I created an iterator and within it’s constructor, I want to hold the data it’s going to use in the .next(num) method. Hence, the idea was to allocate everything to host memory in one workspace.
I made it work tagging it for out of scope use & toggeling the workspace use off; this works for now. However, it spits some warnings (cause it’s turned off).

Here’s some snippet running in the constructor:

        WorkspaceConfiguration hostBufferConfiguration = WorkspaceConfiguration.builder()
                .initialSize(size)
                .policyAllocation(AllocationPolicy.STRICT)
                .policySpill(SpillPolicy.FAIL)
                .policyLearning(LearningPolicy.NONE)
                .policyLocation(LocationPolicy.RAM)
                .policyMirroring(MirroringPolicy.HOST_ONLY)
                .build();

        this.workspaceBuffer = Nd4j.getWorkspaceManager().createNewWorkspace(hostBufferConfiguration, workspaceName);
        this.workspaceBuffer.enableDebug(debug);

        this.workspaceBuffer.notifyScopeEntered();
        this.data = data.migrate();
        this.mask = mask.migrate();
        this.workspaceBuffer.tagOutOfScopeUse();
        this.workspaceBuffer.toggleWorkspaceUse(false); //never write to this ws again (just as read only buffer)

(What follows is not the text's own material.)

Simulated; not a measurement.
{"formula": "RbK2SbBr8", "space_group": "P-1", "property": "orbital make-up of the electronic states", "method": {"name": "r²SCAN+rVV10, with Löwdin's projections of the states", "program": "our DFT code", "known_error": "In our tests on 61 crystals, our DFT code and VASP agreed within 0.05 eV on a centre and 1 point on a share nine times in ten, but another choice of orbitals often changes a share by 10 to 60% of itself, and typically moves a centre by 0.1 eV, or by 0.3 for an early metal's d and 0.7 for a metal's p."}, "notes": ["Our DFT code projects the states on free atoms' orbitals, made orthogonal by Löwdin's method, and our own script averages over energy, so counts and shares are approximate.", "A shell's centre is the mean energy of the middle 80% of its filled states, over all its element's atoms, and its marks are the means around their 10% and 90% points. Its count includes its share of the bonds, so a formally empty shell has one too.", "Energies are from the valence-band top, and states are counted down to −17 eV. A shell may have gaps between its marks, so its centre is a mean and needn't be a level. Weight in a distant band can pull a mark far out, and the centre too.", "The shares of the highest filled and the lowest empty state are means over any states that are degenerate with them. Those within 0.3 eV can differ, since a flatter band nearby can outweigh that state.", "The rest of the states lies in shells that aren't named, such as most elements' outer s, or in no orbital, as between the atoms. Most metals' empty p shells aren't projected on, so their neighbours' counts and shares take in part of that weight.", "These states are calculated without spin–orbit coupling, which would split Br 4p, Rb 4p and Sb 5p."], "caution": "The crystal's structure or ground state is in some doubt; see the notes after the results.", "structure": {"cell": {"a": 6.269, "b": 7.271, "c": 9.909, "alpha": 86.08, "beta": 83.99, "gamma": 67.07}, "sites": [["Rb", "1a", 0, 0, 0], ["K", "2i", 0.1717, 0.4466, 0.2396], ["Sb", "1b", 0, 0, 0.5], ["Br", "2i", 0.2134, 0.2305, 0.5433], ["Br", "2i", 0.2553, 0.722, 0.6707], ["Br", "2i", 0.3075, 0.3106, 0.9365], ["Br", "2i", 0.2966, 0.8526, 0.2934]], "relaxed_in": "r²SCAN+rVV10", "starting_structure": "a calculated one from the Alexandria database"}, "values": {"filled_shells": {"Rb 4p": {"electrons_per_atom": 6.0, "centre_eV": -9.83, "lower_mark_eV": -9.9, "upper_mark_eV": -9.7}, "K 3p": {"electrons_per_atom": 6.0, "centre_eV": -12.39, "lower_mark_eV": -12.5, "upper_mark_eV": -12.3}, "Sb 5s": {"electrons_per_atom": 1.5, "centre_eV": -9.83, "lower_mark_eV": -15.4, "upper_mark_eV": -6.0}, "Sb 5p": {"electrons_per_atom": 2.4, "centre_eV": null, "lower_mark_eV": null, "upper_mark_eV": -3.4}, "Br 4p": {"electrons_per_atom": 5.4, "centre_eV": -1.64, "lower_mark_eV": -3.8, "upper_mark_eV": -0.5}}, "shares_within_0.3_eV_of_the_valence_band_top_percent": {"Br 4p": 94, "Sb 5s": 2, "Sb 5p": 1, "the rest": 2}, "shares_within_0.3_eV_of_the_conduction_band_bottom_percent": {"Br 4p": 76, "Sb 5s": 22, "the rest": 2}, "shares_of_the_highest_filled_state_percent": {"Br 4p": 97, "Sb 5s": 2, "the rest": 1}, "shares_of_the_lowest_empty_state_percent": {"Br 4p": 71, "Sb 5s": 22, "the rest": 8}}, "ground_state": {"method": "r²SCAN+rVV10", "program": "our DFT code", "energy_above_hull_meV_per_atom": 74, "magnetic_order": "none"}, "notes_on_the_results": {"notes": ["Part of Sb 5p lies far down, among the s bands, which pull its lower mark down to −14.6 eV, and can pull its centre too, which comes out at −6.00 eV, so neither is given as a value.", "The highest energy at which Rb 4p holds most of the states is −9.72 eV, and the next band begins 0.65 eV above that. The highest energy at which K 3p holds most of the states is −12.22 eV, and the next band begins 2.30 eV above that.", "The remaining notes are on the crystal's structure and ground state.", "At its size, the gap in r²SCAN+rVV10 is typically 20 to 40% too narrow, by our tests, and can be under half the real one."]}, "run_times": {"this_property": ["Our DFT code, r²SCAN+rVV10 single point with density of states (12 atoms, 75 k-points, 540-point k-mesh for the density of states): 30 s on 16 vCPUs (AMD EPYC)."]}}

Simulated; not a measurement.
{"formula": "Cu2(CH4N2S)(CN)2", "space_group": "P2_1", "property": "relaxed structure and formation energy", "method": {"name": "r²SCAN", "program": "dft", "known_error": "On compounds other than oxides and halides in our tests, it missed measured formation enthalpies by 0.06 eV per atom and volumes by 1.6% on average. Its competing phases and elements may have used any of our builds. Put on one zero, their energies agreed within 0.13 meV per atom in nine of ten, but about one magnetic run in fifty ended in another state."}, "notes": ["The hull is built from a list of measured and predicted phases of these elements, in the same method. Most of those were relaxed by a learned potential and then loosely by DFT, which in a few left the potential's cell as it was.", "In our tests the cohesive energies of 22 transition metals missed by 0.4 eV per atom on average, and a compound carries its elements' errors in proportion.", "The formation energy leaves out zero-point energy, which matters with so much hydrogen, and in our tests those of compounds rich in N–H bonds lay 0.06 to 0.19 eV per atom below their measured enthalpies.", "An organic compound can lie far above the hull and still keep, since its bonds change only over high barriers.", "A label such as Cu1 counts that element's sites, in the structure's order.", "The formation energy is relative to fcc Cu, graphite, N₂ molecules, H₂ molecules and orthorhombic S₈.", "Our list of phases has no other structure of this formula, so none was compared.", "r²SCAN puts Cu's and Ag's filled d levels too high, so such a compound's gap is typically 0.6 to 1.1 eV too narrow, and can close."], "caution": "Some of these results are doubtful; see the notes after them.", "values": {"formation_energy_eV_per_atom": -0.021, "energy_above_hull_meV_per_atom": 170, "cohesive_energy_eV_per_atom": 4.46, "band_gap_eV": 2.09, "gap_is_direct": false, "least_direct_gap_eV": 2.32, "density_g_per_cm3": 2.5, "volume_Å3_per_atom": 12.09, "magnetic_order": "none", "dimensions_of_bonding": 3, "is_polar": true, "nearest_neighbours_Å": {"N–H": 1.01, "C–N": 1.17, "C–S": 1.75, "Cu–C": 1.84}, "neighbours": {"Cu1": "1 C at 1.84 Å, 1 N at 1.87 Å (C–Cu–N 133°) and 1 S at 2.29 Å [CuCNS trigonal plane]", "Cu2": "1 C at 1.87 Å, 1 N at 1.92 Å (C–Cu–N 115°) and 2 S at 2.29 and 2.57 Å [CuCNS₂ tetrahedron, uneven bonds, angles 98 to 123°]", "C1 and C2": "1 N at 1.17 Å and 1 Cu at 1.84 to 1.87 Å (N–C–Cu 172 to 174°)", "C3": "2 N at 1.32 Å (120° apart) and 1 S at 1.75 Å", "N1 and N2": "1 C at 1.17 Å and 1 Cu at 1.87 to 1.92 Å (C–N–Cu 156 to 172°)", "N3 and N4": "2 H at 1.01 Å (117 to 118° apart) and 1 C at 1.32 Å", "H1": "1 N at 1.01 Å, facing 1 N at 2.63 Å (N–H···N 143°)", "H2 and H4": "1 N at 1.01 Å, facing 1 N at 2.81 to 2.86 Å (N–H···N 116 to 166°, beyond van der Waals contact)", "H3": "1 N at 1.01 Å, facing 1 N at 2.31 Å (N–H···N 155°)", "S": "1 C at 1.75 Å and 3 Cu (2 at 2.29 and 1 at 2.57 Å)"}, "shortest_distances_of_other_pairs_Å": {"Cu–Cu": 3.67}, "lowest_mixture_of_other_formulas": [{"formula": "C3H6N6", "space_group": "P2_1/c", "share_of_atoms": 0.714, "formation_energy_eV_per_atom": -0.2}, {"formula": "Cu3S2", "space_group": "P-42_1m", "share_of_atoms": 0.179, "formation_energy_eV_per_atom": -0.267, "structure_is_by_analogy": true}, {"formula": "C", "share_of_atoms": 0.071}, {"formula": "Cu", "share_of_atoms": 0.036}], "energy_above_that_mixture_meV_per_atom": 170}, "measured": ["The calculation began from the structure of COD 4512926 (doi:10.1021/acs.cgd.5b00352).", "Measured: volume 11.89 Å³/atom (293 K, diffraction)."], "structure": {"cell": {"a": 3.67, "b": 12.98, "c": 7.132, "beta": 94.8}, "sites": [["Cu", "2a", 0.2018, 0, 0.1515], ["Cu", "2a", 0.0092, 0.8322, 0.5558], ["C", "2a", -0.0733, 0.6985, 0.6398], ["C", "2a", 0.1103, 0.9679, 0.9], ["C", "2a", 0.5338, 0.2594, 0.7984], ["N", "2a", -0.1293, 0.6188, 0.708], ["N", "2a", 0.0442, 0.9357, 0.7479], ["N", "2a", 0.4013, 0.2685, 0.9642], ["N", "2a", 0.3768, 0.668, 0.2648], ["H", "2a", 0.346, 0.3388, 0.0149], ["H", "2a", 0.2813, 0.6624, 0.3933], ["H", "2a", 0.3703, 0.2073, 0.0495], ["H", "2a", 0.4255, 0.6021, 0.1952], ["S", "2a", 0.5765, 0.3687, 0.6582]], "relaxed_in": "r²SCAN", "before_relaxation": {"source": "a measured one from the Crystallography Open Database", "space_group": "P2_1", "cell": {"a": 3.67, "b": 12.787, "c": 7.104, "beta": 93.26}, "sites": [["Cu", "2a", 0.0254, 0, 0.1813], ["Cu", "2a", 0.0828, 0.8571, 0.5431], ["C", "2a", 0.0363, 0.7078, 0.6132], ["C", "2a", 0.0428, 0.976, 0.9122], ["C", "2a", 0.486, 0.2647, 0.8212], ["N", "2a", 0.0067, 0.627, 0.6838], ["N", "2a", 0.0643, 0.944, 0.7604], ["N", "2a", 0.387, 0.269, 0.9964], ["N", "2a", 0.4126, 0.6761, 0.251], ["H", "2a", 0.3205, 0.3276, 0.0432], ["H", "2a", 0.3483, 0.6738, 0.3655], ["H", "2a", 0.3888, 0.2132, 0.0641], ["H", "2a", 0.4102, 0.62, 0.184], ["S", "2a", 0.4779, 0.3794, 0.6868]]}}, "notes_on_the_results": {"notes": ["DFT reaches this structure both by itself and after a learned potential has taken the relaxation's first steps. No distortion of lower symmetry was looked for, except any that an order of spins or orbitals brings, so the crystal may be unstable against one.", "The crystal's relaxation moved far from the starting structure.", "Through its 1 N and 1 S, Cu1 shares corners with 2 Cu (Cu–S–Cu 109 to 137°). Through its 1 N and 2 S, Cu2 shares corners with 4 Cu (Cu–S–Cu 98 to 137°). That count leaves out C.", "No moments survive from a start with parallel spins.", "The band gap is indirect, from a point near k = (0.17, 0, −0.2) to the zone-boundary point k = (0.5, 0, −0.5). The least direct gap lies at the zone-boundary point k = (0.5, 0, −0.5). Here k is in the reciprocal axes of the conventional cell."]}, "run_times": {"relaxation_and_ground_state": ["The learned potential PET-MAD, first guess at the structure, which DFT may not use (28 atoms): 17 s on 4 vCPUs (Intel Xeon).", "r²SCAN single point, 3 runs (28 atoms): from 15 s (36 k-points, spin-polarised) to 16 s (112 k-points) on 16 vCPUs (AMD EPYC), summing to 47 s.", "r²SCAN relaxation, 2 runs (28 atoms): 19 s (16 k-points, 10 steps) and 21 s (30 k-points, 8 steps) on 16 vCPUs (AMD EPYC).", "r²SCAN single point with band energies, 3 runs (28 atoms, 36 k-points): from 11 s (bands at 16 k-points) to 24 s (bands at 100 k-points) on 16 vCPUs (AMD EPYC), summing to 51 s.", "Together these used 38 vCPU-minutes."]}}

Whereas the next() method just accesses the INDArrays at this.data & this.mask.

Is that a valid approach or am I abusing the concept?

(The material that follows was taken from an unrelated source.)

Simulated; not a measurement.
{"formula": "Cu6Se2S", "space_group": "C2/m", "property": "relaxed structure and formation energy", "method": {"name": "r²SCAN", "program": "dft", "known_error": "On compounds other than oxides and halides in our tests, it missed measured formation enthalpies by 0.06 eV per atom and volumes by 1.6% on average. Its competing phases and elements may have used any of our builds. Put on one zero, their energies agreed within 0.13 meV per atom in nine of ten, but about one magnetic run in fifty ended in another state."}, "notes": ["A learned potential took the relaxation's first steps, and DFT finished it. No distortion of lower symmetry was looked for, except any that an order of spins or orbitals brings, so the crystal may be unstable against one.", "The hull is built from a list of measured and predicted phases of these elements, in the same method. Most of those were relaxed by a learned potential and then loosely by DFT, which in a few left the potential's cell as it was.", "In our tests the cohesive energies of 22 transition metals missed by 0.4 eV per atom on average, and a compound carries its elements' errors in proportion.", "A label such as Cu1 counts that element's sites, in the structure's order.", "The formation energy is relative to fcc Cu, trigonal Se and orthorhombic S₈.", "Our list of phases has no other structure of this formula, so none was compared.", "r²SCAN puts Cu's and Ag's filled d levels too high, so such a compound's gap is typically 0.6 to 1.1 eV too narrow, and can close."], "caution": "Some of these results are doubtful; see the notes after them.", "values": {"formation_energy_eV_per_atom": -0.095, "energy_above_hull_meV_per_atom": 86, "cohesive_energy_eV_per_atom": 3.58, "band_gap_eV": 0.0, "states_at_fermi_level_per_eV_per_atom": 0.11, "unenhanced_sommerfeld_coefficient_mJ_per_K2_per_mol_of_atoms": 0.26, "density_g_per_cm3": 6.11, "volume_Å3_per_atom": 17.24, "magnetic_order": "none", "dimensions_of_bonding": 3, "is_polar": false, "nearest_neighbours_Å": {"Cu–S": 2.21, "Cu–Se": 2.33}, "neighbours": {"Cu1": "1 S at 2.21 Å, 2 Se at 2.33 and 2.66 Å and 5 Cu (1 at 2.59, 2 at 2.66 and 2 at 2.69 Å)", "Cu2": "2 Se at 2.40 Å and 8 Cu at 2.57 to 2.79 Å [1 more Se at 3.11 Å]", "Cu3": "2 S at 2.36 Å, 1 Se at 2.40 Å and 6 Cu at 2.64 to 2.79 Å", "Se": "5 Cu (1 at 2.33, 3 at 2.40 and 1 at 2.66 Å)", "S": "6 Cu (2 at 2.21 and 4 at 2.36 Å)"}, "lowest_mixture_of_other_formulas": [{"formula": "Cu3Se2", "space_group": "P-42_1m", "share_of_atoms": 0.556, "formation_energy_eV_per_atom": -0.191, "structure_is_from": "the Materials Project"}, {"formula": "Cu3S2", "space_group": "P-42_1m", "share_of_atoms": 0.278, "formation_energy_eV_per_atom": -0.267, "structure_is_by_analogy": true}, {"formula": "Cu", "share_of_atoms": 0.167}], "energy_above_that_mixture_meV_per_atom": 86}, "structure": {"cell": {"a": 12.662, "b": 3.872, "c": 7.375, "beta": 120.85}, "sites": [["Cu", "4i", 0.0571, 0, 0.3377], ["Cu", "4i", 0.2835, 0, 0.4266], ["Cu", "4i", 0.3819, 0, 0.8398], ["Se", "4i", 0.1648, 0, 0.7052], ["S", "2a", 0, 0, 0]], "relaxed_in": "r²SCAN", "before_relaxation": {"source": "a calculated one from the Alexandria database", "space_group": "C2/m", "cell": {"a": 12.811, "b": 3.898, "c": 7.52, "beta": 121.41}, "sites": [["Cu", "4i", 0.0559, 0, 0.3343], ["Cu", "4i", 0.2836, 0, 0.4257], ["Cu", "4i", 0.381, 0, 0.84], ["Se", "4i", 0.1625, 0, 0.7007], ["S", "2a", 0, 0, 0]]}}, "notes_on_the_results": {"notes": ["The states at the Fermi level are averaged over about 0.1 eV. Its bands overlap so little that this average may be what gives it most of them, so they and the Sommerfeld coefficient are only rough.", "Through its 2 Se and 1 S, Cu1 shares an edge with 1 Cu, and corners with 11 Cu (Cu–S/Se–Cu 69 to 180°). Through its 2 Se, Cu2 shares corners with 8 Cu (Cu–Se–Cu 69 to 116°). Through its 1 Se and 2 S, Cu3 shares an edge with 1 Cu, and corners with 12 Cu (Cu–S/Se–Cu 71 to 180°).", "No lower state came from starting with parallel spins.", "It has no gap, as the valence and conduction bands overlap, by at least 0.06 eV."]}, "run_times": {"relaxation_and_ground_state": ["The learned potential PET-MAD, first guess at the structure, which DFT may not use (9 atoms): 13 s on 4 vCPUs (AMD EPYC).", "r²SCAN single point, 2 runs (9 atoms): 14 s (60 k-points, spin-polarised) and 17 s (225 k-points, light settings) on 4 vCPUs (Intel Xeon).", "r²SCAN single point, 3 runs (9 atoms): from 5 s (225 k-points, spin-polarised, light settings) to 19 s (640 k-points) on 16 vCPUs, summing to 35 s.", "r²SCAN relaxation (9 atoms, 240 k-points, 6 steps): 22 s on 16 vCPUs (Intel Xeon).", "r²SCAN single point with band energies, 3 runs (9 atoms, 288 k-points): from 17 s (bands at 422 k-points) to 29 s (bands at 717 k-points) on 16 vCPUs (Intel Xeon), summing to 72 s.", "r²SCAN single point with band energies, 2 runs (9 atoms, 288 k-points): 34 s (bands at 44 k-points) and 38 s (bands at 15 k-points) on 4 vCPUs (Intel Xeon).", "Together these used 42 vCPU-minutes."]}}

What you’re trying to do is to force an allocation to be host only, so you can preload it into RAM and save the loading time while training on a GPU?

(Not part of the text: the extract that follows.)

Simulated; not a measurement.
{"formula": "AgCuGa2Te2Se2", "space_group": "C2", "property": "lattice thermal conductivity", "of": {"temperature_K": 600}, "method": {"name": "the phonons' Boltzmann equation with three-phonon, four-phonon and isotope scattering, and wave-like tunnelling between branches, on forces from r²SCAN+rVV10", "program": "The DFT code, phono3py 4.13 and FourPhonon 1.3, with our own scripts for the force constants", "known_error": "In our tests near 300 K, some in PBEsol, crystals that were too anharmonic for this method or had imaginary modes came out at 0.3 to 4 times the measured value."}, "notes": ["Ag and Cu are ordered here on sites with like surroundings, over which a real sample may mix them at random. The conductivity is the ordered model's. Scattering by disorder is left out, so the disordered alloy's may be several times lower, above all where it mixes unlike masses.", "Wavevectors q are in the reciprocal axes of the conventional cell.", "The values leave out spin–orbit coupling.", "The remaining notes are on the crystal's structure and ground state.", "r²SCAN+rVV10 puts Cu's and Ag's filled d levels too high, so such a compound's gap is typically 0.6 to 1.1 eV too narrow, and can close.", "With spin–orbit coupling a gap in r²SCAN+rVV10 is usually too narrow, so it needn't be nearer the real one than the gap without."], "caution": "Some of these results are doubtful; see the notes after them.", "structure": {"cell": {"a": 8.38, "b": 11.56, "c": 5.911, "beta": 134.21}, "sites": [["Ag", "2a", 0, 0, 0], ["Cu", "2b", 0, 0.7792, 0.5], ["Ga", "2a", 0, 0.5096, 0], ["Ga", "2b", 0, 0.2717, 0.5], ["Te", "4c", 0.2378, 0.6477, 0.9853], ["Se", "4c", 0.2315, 0.3855, 0.466]], "relaxed_in": "r²SCAN+rVV10", "starting_structure": "a calculated one from the Materials Project"}, "values": {"conductivity_W_per_m_K": null}, "ground_state": {"method": "r²SCAN+rVV10", "program": "dft", "energy_above_hull_meV_per_atom": 34, "magnetic_order": "none"}, "notes_on_the_results": {"notes": ["The conductivity isn't settled, since in displacements as large as thermal motion's at 600 K the cubic forces are 30.6% of the harmonic ones, and we trust force constants of the lattice at rest only up to 30%. Its phonons' widths are on average 7.2% of their frequencies. The fitted force constants give no imaginary phonon.", "The solution itself came to 1.00 W/(m K), as a mean over directions. That and the figures below may be far off, and count as no values. In our tests, crystals that were too anharmonic mostly came out at 0.4 to 0.9 times their measured conductivities, but CuI at 4 times. The force constants were fitted to the forces in 178 randomly displaced supercells, with Born charges found by perturbation theory with r²SCAN.", "By direction, the solution came to 1.01 W/(m K) along a, 0.88 along b and 1.07 along c, and its principal values are 0.88, 1.01 and 1.13. The lowest lies along b.", "The heat capacity is 1.60 MJ/(m³ K). In displacements as large as classical thermal motion's, the cubic forces are 31% of the harmonic ones. The strongest bonds set that figure, which says little of a loosely held atom. Over all the modes, most of which carry little heat, the phonons' widths are on average 7.2% of their frequencies, and would be 4.7% without four-phonon scattering. Four-phonon collisions make 32% of the scattering of those that carry the heat.", "Half of the heat is carried by phonons below 25 cm⁻¹, and nine tenths below 83, in a spectrum that reaches 243 and whose widest gap runs from 182 to 203. Half is carried by free paths of over 26 nm, in modes that hold 0.47% of the heat capacity. Half is carried by phonons that are faster than 1.8 km/s, and half by those that live longer than 12 ps. These medians follow whichever modes still carry the heat, so more scattering can raise them.", "By frequency, in steps of 20 cm⁻¹ from zero, the shares of the heat are 38, 31, 12, 8, 6 and 3%, with 3% above 120. By branch, counted from the lowest at each wavevector, the first 6 carry 31, 26, 13, 5, 5 and 3%, and the other 18 together 17%.", "These are the 8 modes with the largest shares of the heat on this mesh of 1,386 wavevectors, each with its number of equivalent wavevectors, its frequency, speed and lifetime, and their joint share: branch 3 at q = (0, 1/7, 0), ×2, 15 cm⁻¹, 3.6 km/s, 62 ps, 3.6%; branch 1 at q = (1/9, 1/7, 0), ×4, 12 cm⁻¹, 1.9 km/s, 54 ps, 2.3%; branch 1 at q = (1/9, 1/7, −1/11), ×4, 10 cm⁻¹, 1.6 km/s, 82 ps, 2.2%; branch 2 at q = (1/9, 0, −1/11), ×2, 11 cm⁻¹, 2.1 km/s, 76 ps, 2.2%; branch 1 at q = (1/9, 0, −1/11), ×2, 11 cm⁻¹, 2.2 km/s, 71 ps, 2.2%; branch 2 at q = (1/9, 1/7, −1/11), ×4, 15 cm⁻¹, 2.4 km/s, 37 ps, 2.2%; branch 1 at q = (0, 1/7, 0), ×2, 8 cm⁻¹, 2.1 km/s, 96 ps, 1.9%; branch 2 at q = (0, 1/7, 1/11), ×4, 15 cm⁻¹, 1.9 km/s, 45 ps, 1.8%. The modes nearest Γ also stand for the longer waves that the mesh misses, so their shares, and those of the lowest frequencies, depend on the mesh. The four-phonon rates are sampled at random, so the lifetime and share of a mode that is scattered mostly that way can be far off.", "It would be 48% higher without four-phonon scattering, the same with one isotope of each element, and 1% lower by relaxation times, which treat every collision as resisting the flow. Tunnelling between modes gives 15% of it, or 0.15 W/(m K), which is left out of the shares of the heat above. Our own correction for the longest sound waves, which phono3py's mesh samples poorly, gives 12% of the conductivity. In grains of 100 nm, whose walls scatter every phonon, it is 0.76 W/(m K), or 76% as much. That includes 0.15 W/(m K) of tunnelling, which was calculated again with the walls' scattering added to the modes' widths. Of the heat in those grains, tunnelling aside, half is carried below 32 cm⁻¹ and nine tenths below 93, and the lowest three branches carry 60%. With tunnelling, the conductivity within such a grain is 0.77 W/(m K) along a, 0.66 along b and 0.81 along c. Tunnelling isn't calculated again for the mean values without four-phonon scattering and with one isotope of each element, but is held at 0.15 W/(m K).", "By the fitted force constants, the lowest optical mode at Γ is 34 cm⁻¹, with 36% of its kinetic energy on Ag, 23% on Te, 17% on Cu and 16% on Se; and the lowest mode of the waves that double the cell, at q = (1, 0, 1/2), is 31 cm⁻¹, moving the atoms mostly along a, with 45% of its kinetic energy on Te and 43% on Ag. Under 40 cm⁻¹ the fit can be off by tens of cm⁻¹, and can hide a weak instability. A mode can be low because its atoms are heavy, so these shares needn't show which atom is held most loosely.", "At 600 K its phonons are strongly damped. Heat then also shifts their frequencies, which is left out, and can change the value by a third or more.", "A separate calculation of its harmonic spectrum, by frozen waves, found no imaginary mode at its own wavevectors."]}, "run_times": {"this_property": ["Drawing of randomly displaced supercells: 1 s on 4 vCPUs (Intel Xeon).", "r²SCAN+rVV10 single point, 144 runs: from 7 s (32 atoms, 2×2×2 k-mesh) to 26 s (40 atoms, 12 k-points) on 16 vCPUs (AMD EPYC), summing to 34 min.", "r²SCAN+rVV10 single point, 38 runs (24 atoms): from 22 s (9 k-points) to 35 s (12 k-points) on 4 vCPUs (AMD EPYC), summing to 19 min.", "r²SCAN DFPT permittivity and Born charges with their ground state (8 atoms, 200 k-points, further k-points of its own for the field's response): 1.9 min on 16 vCPUs (AMD EPYC).", "phono3py and FourPhonon, phonon Boltzmann transport with three-phonon scattering and randomly sampled four-phonon processes, after a fit of force constants to given forces (8 atoms, 1,386 three-phonon q-points): 6.3 min on 16 vCPUs (AMD EPYC).", "Together these used 13 vCPU-hours."]}}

I thought that I’ve seen a better solution, but honestly, I can’t find that anymore.

@raver119 is there any better way to do that?

Thanks for the reply. Indeed, that’s what I try to accomplish. As I naturally have more host RAM than GPU. My hypothesis however is, that once it is in RAM, the transfer of chunks of it happens fairly fast.

What I found so far is that above solution leaks into the application’s memory over time, when I don’t clear all workspaces with Nd4j.getWorkspaceManager().destroyAllWorkspacesForCurrentThread();

Doing that still leaves me with some memory off-heap (on the GPU actually) which I can’t explain. It starts with 871 MB allocation on the GPU as soon as I invoke anything ND4J related. That grows to be ~2GB.

What I am missing here to analyze the exact behavior over time is a method providing all workspaces for all threads.

For future reference: When I used arbiter, I discovered, I had to invoke scopeOutOfWorkspaces on this preloaded workspace. Apart from that, it seems to work permanently (did some 20h+ training, no hickups).

@raver119: can you comment on the usage for such a scenario?

Thanks!

I also have this requirement, use host RAM to cache some INDArrays because host RAM >> gpu RAM. @sascha08-15 Can you do it now?

1 Like

Have been focusing on other projects. However @raver119 would be good to get an answer to above question. Thanks in advance!